Presbyterian Russia scholar Peter J Leithart noticed two whole years ago what has taken me a long and circuitous time to realise, though my own intellectual trajectory from an Anglo-Catholic Anglophile Tory to Eastern Orthodox believer really ought to have suggested it to yours truly long, long ago. But I suppose I’m just thick that way. Do bear with me!
The Slavophils - Aleksey Khomyakov, Ivan Kireevsky and Ivan Aksakov in particular - were ardent Anglophiles. Being traditionalist members of the lesser gentry, hostile to serfdom and to Western political developments, but looking on grassroots Russian piety with admiration, this seems perhaps a bit of an oxymoron; but then, the Slavophil doctrines themselves were paradoxical and dialectic in ways that do not always make logical sense. I have touched briefly on Khomyakov’s infatuation with British culture and the Tory tendencies of the English people before, but Leithart adds something I did not know, which is this: ‘Slavophile Aleksei Khomyakov asserted that the term English or Anglian “was just the nasal form of the Slavonic term Uglichi,” the lost tribe of Eastern Slavs, and that the Anglo-Saxons and their Protestant heirs had thus conserved the essence of Russian native justice and Orthodox Christianity. Shakespeare, Byron, Dickens and Thackeray all became embedded in Russian culture. Hamlet cut Russian rulers so much to the quick that both Catherine the Great and Stalin banned it, but novelists found Shakespearean figures all around them: Ivan Turgenev in “Hamlet of Shchigry District” and “King Lear of the Steppes”, Nikolai Leskov in “Lady Macbeth of Mtsensk”. Dostoevsky’s work was shaped by David Copperfield, and Tolstoy’s War and Peace by Vanity Fair.’

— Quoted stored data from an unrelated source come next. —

Calculated properties

r²SCAN predicts that AmF2 (Pnma) has a ΔH$_f$ of -3.77 eV/atom.
r²SCAN gives Rh$_4$Sc$_2$SrBa (No. 123) a G of 28 GPa and an E-modulus of 76 GPa.
r²SCAN predicts that Cu$_2$Pd$_3$Ti (No. 164) has a G of 76 GPa and an E-modulus of 200 GPa.
r²SCAN gives the (10-12) WHfC$_2$ surface (No. 194) a vacuum work function of 4.57 eV.
r2SCAN+rVV10 predicts that Ta$_{37}$Se$_{30}$ (No. 6) (spin-restricted) has a ρ$_{calc}$ of 11.09 g/cm³, a cohesive energy of 6.47 eV/atom and a N(E$_F$) of 0.431 per eV per atom.
r²SCAN gives the (10-13) Ta$_2$C surface (No. 186) a specific surface energy of 3.29 J/m2.
r²SCAN predicts that the (10-10) surface of Zr3Ta2N4 (P63/mmc) has a vacuum work function of 3.71 eV.
r²SCAN gives rock-salt TiN (No. 225) an atomic volume of 9.5 Å^3/atom. In the lab, TiN (Fm-3m) shows a volume of 9.49 Å³/atom (diffraction).
r²SCAN predicts that the (001) surface of Ca7PtTa16O48 (I4/mmm) (remark: perhaps lowered by a distortion) has a specific surface energy of 1.32 J/m2.
a hydrogen-like model (on r2SCAN's band mass) predicts that oxygen incorporated on the nitrogen sublattice (ON) in Al$_2$InN$_3$ (No. 9) (remark: a hydrogen-like estimate) has a distance of the deepest charge transition level from the closer band edge, calculated with HSE06 of 0.04 eV and an oxygen donor binding energy below the conduction band edge with the HSE06 hybrid functional of 0.04 eV.
r2SCAN+rVV10 predicts that MoSnBe$_3$Ag$_6$SiTe$_{12}$ (No. 8) (remark: the magnetic order is undecided) has a maximum magnetic moment on an individual atom of 1.47 μ_B, a saturation magnetisation μ_0M_s of 0.03 T and a FM stabilisation energy against the most favourable competing order of -3 meV per magnetic atom.
r2SCAN+rVV10 gives 1T-HfS2 (P-3m1) a bulk modulus K of 39 GPa. As measured, it has a bulk modulus of 31.9 GPa.
HSE06 predicts that AlVO3 (R3c) has a computed minimum direct energy gap of 2.95 eV, a ρ$_{calc}$ of 4.51 g/cm³ and an energy above the convex hull of competing phases of 40 meV/atom.
HSE06 gives Ga24NbB7N32 (P1) a ΔH$_f$ of -0.52 eV/atom.
r2SCAN+rVV10 gives CdRb$_2$O$_2$ (No. 60) an atomic volume of 20.7 Å^3/atom.
r²SCAN gives Ti8IrPt7Ge8 (Imm2) an atomic volume of 17.3 Å^3/atom.
RPBE predicts that the (0001) Al$_7$In$_5$N$_7$ surface (No. 156) (remark: on the second side of (0001), next to In) has an E$_a$(H$_2$(g) dissociative adsorption, RPBE) of 1.71 eV, a RPBE transition-state energy for H$_2$ dissociation of 1.71 eV and a DFT-RPBE energy of side-by-side H$_2$ dissociation products of 1.20 eV.
r2SCAN+U gives V$_3$La$_4$SiO$_{16}$ (No. 115) (remark: the magnetic order is undecided) a maximum magnetic moment on an individual atom of 0.19 μ_B, a saturation magnetisation μ_0M_s of 0.03 T and a FM stabilisation energy against the most favourable competing order of 0.0 meV per magnetic atom.
r²SCAN predicts that TcZr$_3$Ba$_{24}$O$_{31}$Cl (No. 99) has a maximum magnetic moment on an individual atom of 2.14 μ_B, a saturation magnetisation μ_0M_s of 0.00 T and a FM stabilisation energy against the most favourable competing order of -1 meV per magnetic atom.
r²SCAN gives LuGeO$_3$ (No. 92) an atomic volume of 13.1 Å^3/atom.
PBEsol gives Al$_2$W$_4$Ti$_5$B$_4$C$_5$ (No. 194) a G of 171 GPa and an E-modulus of 419 GPa.
r²SCAN gives Cs3Y2I9 (P-3m1) a ρ$_{calc}$ of 4.29 g/cm³, an energy above the convex hull of competing phases of 17 meV/atom and a cohesive energy of 3.27 eV/atom.
r²SCAN gives HgMg$_2$F$_6$ (No. 136) a magnetic moment per atom of 0.00 μB per atom.
r2SCAN+rVV10 predicts that TlHf$_{20}$C$_{16}$Sb$_8$ (No. 164) has an atomic volume of 17.4 Å^3/atom.
r²SCAN gives ThSiN (No. 166) a ΔH$_f$ of -1.31 eV/atom.
r2SCAN+rVV10, against HSE06's band edges predicts that interstitial H in Mg2In2SeS4 (P-3m1) has a deepest defect level measured from the nearest band edge of 0.31 eV, a position of the defect's donor level below E$_{CBM}$ of 0.31 eV, an acceptor ionisation energy (E$_A$ − E$_V$) of 1.03 eV and a formation energy of interstitial H⁺ with the Fermi level at the valence band maximum of 0.46 eV.
r2SCAN+rVV10 gives the (21-31) Zn$_2$GeO$_4$ surface (No. 148) (remark: about 0.3 eV more on a face of like energy) an ionisation potential from a semi-local functional of 7.40 eV and a χ (semilocal DFT) of 4.71 eV.
r²SCAN gives CaGdTl2 (Amm2) a maximum magnetic moment on an individual atom of 7.28 μ_B, a saturation magnetisation μ_0M_s of 0.00 T, a Fermi-level spin polarization magnitude of 0.00 % and a FM stabilisation energy against the most favourable competing order of -9 meV per magnetic atom.
r2SCAN+rVV10 gives Hf$_2$MgBa$_2$K$_2$O$_5$F$_6$ (No. 129) a magnetic moment per atom of 0.00 μB per atom.
HSE06 gives Ba4WO7 (C2/c) a computed minimum direct energy gap of 3.94 eV, a ρ$_{calc}$ of 6.71 g/cm³ and an energy above the convex hull of competing phases of 9 meV/atom.
r²SCAN gives Nb$_9$PdS$_{16}$ (No. 164) a computed band gap of 0.00 eV.
r²SCAN predicts that Ti$_5$ScN$_3$ (No. 10) has a ρ$_{calc}$ of 4.72 g/cm³, an energy above the convex hull of competing phases of 48 meV/atom, a cohesive energy of 6.06 eV/atom and a N(E$_F$) of 0.48 per eV per atom.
Calculated properties

Within r2SCAN, Al5P2AsSb2 [R3m, rhombohedral] is found to have a D_calc of 3.510 g/cm^3, a mean nearest-neighbour (NN) spacing of 2.454 Å, a unit cell dimension a of 4.095 Å, a c-axis lattice parameter of 50.37 Å and a mean distance d_avg of the 4 nearest atoms from the Al site of 2.514 Å.

Within r2SCAN, K3BO3 [P63/m] is found to have a D_calc of 1.781 g/cm^3, a mean nearest-neighbour (NN) spacing of 1.910 Å, a unit cell dimension a of 9.800 Å, a c-axis lattice parameter of 3.948 Å and a mean distance d_avg of the 3 nearest atoms from the K site of 2.694 Å.

Within PBEsol, CdHgSeTe [R3m] is found to have a D_calc of 6.863 g/cm^3, a mean nearest-neighbour (NN) spacing of 2.697 Å, a unit cell dimension a of 4.467 Å, a c-axis lattice parameter of 21.83 Å and a mean distance d_avg of the 4 nearest atoms from the Hg site of 2.750 Å.

Within r2SCAN, PbGe9 [Cm, monoclinic] is found to have a D_calc of 5.850 g/cm^3, a mean nearest-neighbour (NN) spacing of 2.481 Å, a unit cell dimension a of 13.60 Å, a lattice parameter b of 4.095 Å, a c-axis lattice parameter of 10.06 Å and a β (conventional cell) of 119.3 °.

Ge3Ga3Sb3SeS2 [P31m, trigonal] was studied in r2SCAN+D3(BJ), where its D_calc equals 4.923 g/cm^3, its mean nearest-neighbour (NN) spacing equals 2.465 Å, its unit cell dimension a equals 6.762 Å, its c-axis lattice parameter equals 7.968 Å, its Se–neighbour distance averaged over the 3 closest atoms equals 2.527 Å and its S–neighbour distance averaged over the 3 closest atoms equals 2.406 Å.

Within PBEsol, NdFeSi3 [I4mm, tetragonal] is found to have a D_calc of 6.000 g/cm^3, a mean nearest-neighbour (NN) spacing of 2.366 Å, a unit cell dimension a of 4.038 Å, a c-axis lattice parameter of 9.651 Å and a mean distance d_avg of the 5 nearest atoms from the Fe site of 2.233 Å.

KLiMg2As2 [P4mm, tetragonal] was studied in r2SCAN, where its D_calc equals 2.695 g/cm^3, its mean nearest-neighbour (NN) spacing equals 2.833 Å, its unit cell dimension a equals 4.368 Å, its c-axis lattice parameter equals 7.897 Å and its mean distance d_avg of the 9 nearest atoms from the Li site equals 3.170 Å.

Within r2SCAN, TaTi3Mo4 [Pmmm, orthorhombic] is found to have a D_calc of 9.219 g/cm^3, a mean nearest-neighbour (NN) spacing of 2.716 Å, a unit cell dimension a of 3.177 Å, a lattice parameter b of 4.515 Å, a c-axis lattice parameter of 8.894 Å and an average Ti-site bond length (first coordination sphere) of 2.885 Å.

ScZrRuCu [P4mm] was studied in r2SCAN, where its D_calc equals 7.299 g/cm^3, its mean nearest-neighbour (NN) spacing equals 2.788 Å, its unit cell dimension a equals 3.248 Å, its c-axis lattice parameter equals 6.487 Å and its mean distance d_avg of the 8 nearest atoms from the Cu site equals 2.829 Å.

Within r2SCAN, HfZrH4 [P4/mmm, tetragonal] is found to have a D_calc of 8.559 g/cm^3, a mean nearest-neighbour (NN) spacing of 2.049 Å, a Zr–neighbour distance averaged over the 8 closest atoms of 2.070 Å and a Hf–neighbour distance averaged over the 8 closest atoms of 2.044 Å.

NbRh3 [Pm-3m, cubic] (-3% biaxial strain parallel to (110)) was studied in r2SCAN, where its D_calc equals 12.00 g/cm^3, its mean nearest-neighbour (NN) spacing equals 2.652 Å, its shortest Rh nearest-neighbour distance equals 2.652 Å, its longest Rh–neighbour distance in the first coordination sphere equals 2.794 Å and its relative change in the (110) interplanar spacing equals 2.198 %.

Within r2SCAN, VRuCoPt [Pmmm, orthorhombic] is found to have a D_calc of 13.13 g/cm^3, a mean nearest-neighbour (NN) spacing of 2.579 Å, a Pt–neighbour distance averaged over the 12 closest atoms of 2.630 Å and a Co–neighbour distance averaged over the 12 closest atoms of 2.630 Å.

Within r2SCAN, Sc4Nb3VSi4 [I-42m, tetragonal] is found to have a D_calc of 4.759 g/cm^3, a mean nearest-neighbour (NN) spacing of 2.711 Å, a unit cell dimension a of 5.451 Å, a c-axis lattice parameter of 14.60 Å, a Nb–neighbour distance averaged over the 8 closest atoms of 2.712 Å and a V–neighbour distance averaged over the 8 closest atoms of 2.689 Å.

Zr2CSb [P6_3/mmc, hexagonal] was studied in r2SCAN, where its D_calc equals 7.278 g/cm^3, its mean nearest-neighbour (NN) spacing equals 2.510 Å, its unit cell dimension a equals 3.462 Å, its c-axis lattice parameter equals 13.90 Å and its mean distance d_avg of the 3 nearest atoms from the Zr site equals 2.342 Å.

Within r2SCAN, Cd2AlIn3O8 [R-3m, rhombohedral] is found to have a D_calc of 6.614 g/cm^3, a mean nearest-neighbour (NN) spacing of 2.060 Å, a unit cell dimension a of 6.423 Å, a c-axis lattice parameter of 15.27 Å, an Al–neighbour distance averaged over the 6 closest atoms of 1.975 Å and an In–neighbour distance averaged over the 6 closest atoms of 2.172 Å.

Sr2Ag [I4/mmm, tetragonal] was studied in r2SCAN, where its D_calc equals 4.158 g/cm^3, its mean nearest-neighbour (NN) spacing equals 3.378 Å, its unit cell dimension a equals 3.960 Å, its c-axis lattice parameter equals 14.42 Å and its mean distance d_avg of the 9 nearest atoms from the Sr site equals 3.682 Å.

As for Kireevsky, the similarities of his legal thinking with that of Edmund Burke are simply too close to be coincidental. This is probably also the underlying reason for Kireevsky’s similarities to another, modern-day Burkean and Anglophile, the Chinese traditionalist Confucian Jiang Qing. As for Ivan Aksakov, though not much of an original thinker, the one concept he lent to the Slavophil idea was that of общество, literally, ‘society’: that element within the people that has a deep awareness of the historical and cultural background out of which it arises, and is able to give it a full and articulate voice. As Stephen Lukashevich sums it up: ‘общество cannot be restricted to one class and it is not based upon class distinction… [it] speaks on behalf of the people while retaining its roots in the people itself, because the individuals compose общество only if: “they are conscious of themselves as a part of the people, only if they are developing a self-consciousness as a people”.’ In Aksakov’s thinking, the truest expression of общество was to be found in… yes, England.
Aksakov felt that the best example of a country ruled by общество rather than by a Parliament was England. In a letter to Countess Bludova, he exclaimed: ‘Don’t you know that England is strong non par ses lois, mais malgré ses lois. It is precisely this established force, which makes England strong, that I defend…’Aksakov clearly did not want Russia to follow in the same path as England, but he looked to England for inspiration all the same on how Russia was to achieve her own special path, that path so desired by his elders Khomyakov and Kireevsky, and his contemporary Yuri Samarin. And he did not look to England’s written laws, in the same way that Japan looked to Germany’s constitution. He looked to England’s sub-legal awareness, her awareness and her respect for her own past, the value she placed on the old and well-loved and impractical: in short, the Tory England of the rural gentry and farmers (and emphatically not the Whiggish England of industrialisation, trade, imperial war and globalist empire) was his guide.
Interesting indeed that this connexion exists. Leithart was indeed onto something, and I still feel like I am playing a lot of academic catch-up on this subject.